--- TASK INSTRUCTIONS ---
Take the data below and extract the lines from the one with "line): 204.70 eV" to the one with "Simulation summary", inclusive, exactly as written.
--- INPUT FOR THIS TASK Enclosed Below ---
First-principles data

bare Si(100) slab with p(2×2) dimer buckling, Cl atom (bonded to Si of the surface) of reacted SiH3Cl (split into SiH3 (on Si) and Cl (on Si)), coverage 0.85 per nm²
functional: PBEsol ΔSCF on r2SCAN+rVV10 geometries
remark: its lab check passed, but had no case like this; other products may be lower
core-level Cl 2p3/2 binding energy (from the vacuum level of the adsorbate-free surface, calibrated to one measured line): 203.96 eV

hydroxylated α-cristobalite SiO2(101) (single silanols, 4.9 OH/nm²), Cl atom (in Cl3H2Hf2O3; bonded to Hf; accepting an H bond from O; one of 3 alike) of the adsorbed product of the step Hf-O-H* + HfCl4 → Hf-O-HfCl3* + HCl (earlier: HfCl4 binds at O-H and loses Cl as HCl, then H2O replaces the grafted group's Cl with OH, releasing HCl (three times)), coverage 0.61 per nm²
functional: r2SCAN ΔSCF on r2SCAN+rVV10 geometries
remark: its lab check passed, but had no case like this; the product may have lower forms
core-level Cl 2p3/2 binding energy (from the vacuum level of the adsorbate-free surface, calibrated to one measured line): 204.70 eV

hydroxylated alpha-phase Al2O3 (0001) with 15.3 × 10¹⁴ bridging OH groups per cm², Cl atom (bonded to Ge; accepting 2 H bonds from O; one of 2 alike) of intact adsorbed GeCl2, coverage 0.73 per nm²
functional: PBEsol ΔSCF on r2SCAN+rVV10 geometries
remark: its lab check passed, but had no case like this
core-level Cl 2p3/2 binding energy (from the vacuum level of the adsorbate-free surface, calibrated to one measured line): 202.82 eV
Simulation summary

Si3GeSn2 in I-4m2, under an applied pressure of 2 GPa
functional: GFN1-xTB (tight binding)
V/N: 25 Å^3/atom

Zr2GeSiO8 in I-4
functional: DFT (LDA)
V/N: 10 Å^3/atom

NbTaN2 in Pmm2
functional: revPBE
V/N: 11 Å^3/atom

In4Al2P5As in Pmm2
functional: DFT (PBEsol)
V/N: 24 Å^3/atom

Zn2SeTe in Pmn21, Pm configuration, 50% heteroatomic pairs
functional: DFT (LDA)
V/N: 24 Å^3/atom

TiMg2SiO6 in R3, (10-10) biaxial strain, ε = -1.6%
functional: PET-MAD-S 1.6 (machine-learned potential)
V/N: 9 Å^3/atom

MoV2NbS6 in R3
functional: DFT (PBEsol)
V/N: 16 Å^3/atom

RuHfPb2O6 in C2/m
functional: DFT (PBE)
V/N: 13 Å^3/atom

Sn3TiS7Te in R3m
functional: DFT (PBE)
V/N: 25 Å^3/atom

CoIrGeSi in P21
functional: DFT (PBE)
V/N: 13 Å^3/atom

VNbCN in P4/mmm
functional: DFT (PBEsol)
V/N: 10 Å^3/atom

rhombohedral LaAlO3 in R-3c
functional: PET-OMat-S (machine-learned potential)
V/N: 11 Å^3/atom
experiment: volume = 11.05 Å³/atom (diffraction)

Ge2Sb2Te5 in Cm, uniaxial [001] strain of -1.5%
functional: PET-MAD-S 1.6 (machine-learned potential)
V/N: 32 Å^3/atom

zinc-blende AlAs in F-43m, +1.6% biaxial strain in the (110) plane
functional: DFT (r2SCAN)
V/N: 23 Å^3/atom
experiment: unstrained AlAs (F-43m): volume = 22.67 Å³/atom (diffraction)

Cs3P in Fm-3m, under an applied pressure of 2 GPa
functional: SevenNet-l3i5 (machine-learned potential)
V/N: 38 Å^3/atom

NaKCl2 in P-3m1, (0001) biaxial strain, ε = +0.75%
functional: PET-OMat-S (machine-learned potential)
V/N: 28 Å^3/atom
--- End of Enclosed INPUT FOR THIS TASK ---
--- SOLUTION FOR THIS PROBLEM ---
core-level Cl 2p3/2 binding energy (from the vacuum level of the adsorbate-free surface, calibrated to one measured line): 204.70 eV

hydroxylated alpha-phase Al2O3 (0001) with 15.3 × 10¹⁴ bridging OH groups per cm², Cl atom (bonded to Ge; accepting 2 H bonds from O; one of 2 alike) of intact adsorbed GeCl2, coverage 0.73 per nm²
functional: PBEsol ΔSCF on r2SCAN+rVV10 geometries
remark: its lab check passed, but had no case like this
core-level Cl 2p3/2 binding energy (from the vacuum level of the adsorbate-free surface, calibrated to one measured line): 202.82 eV
Simulation summary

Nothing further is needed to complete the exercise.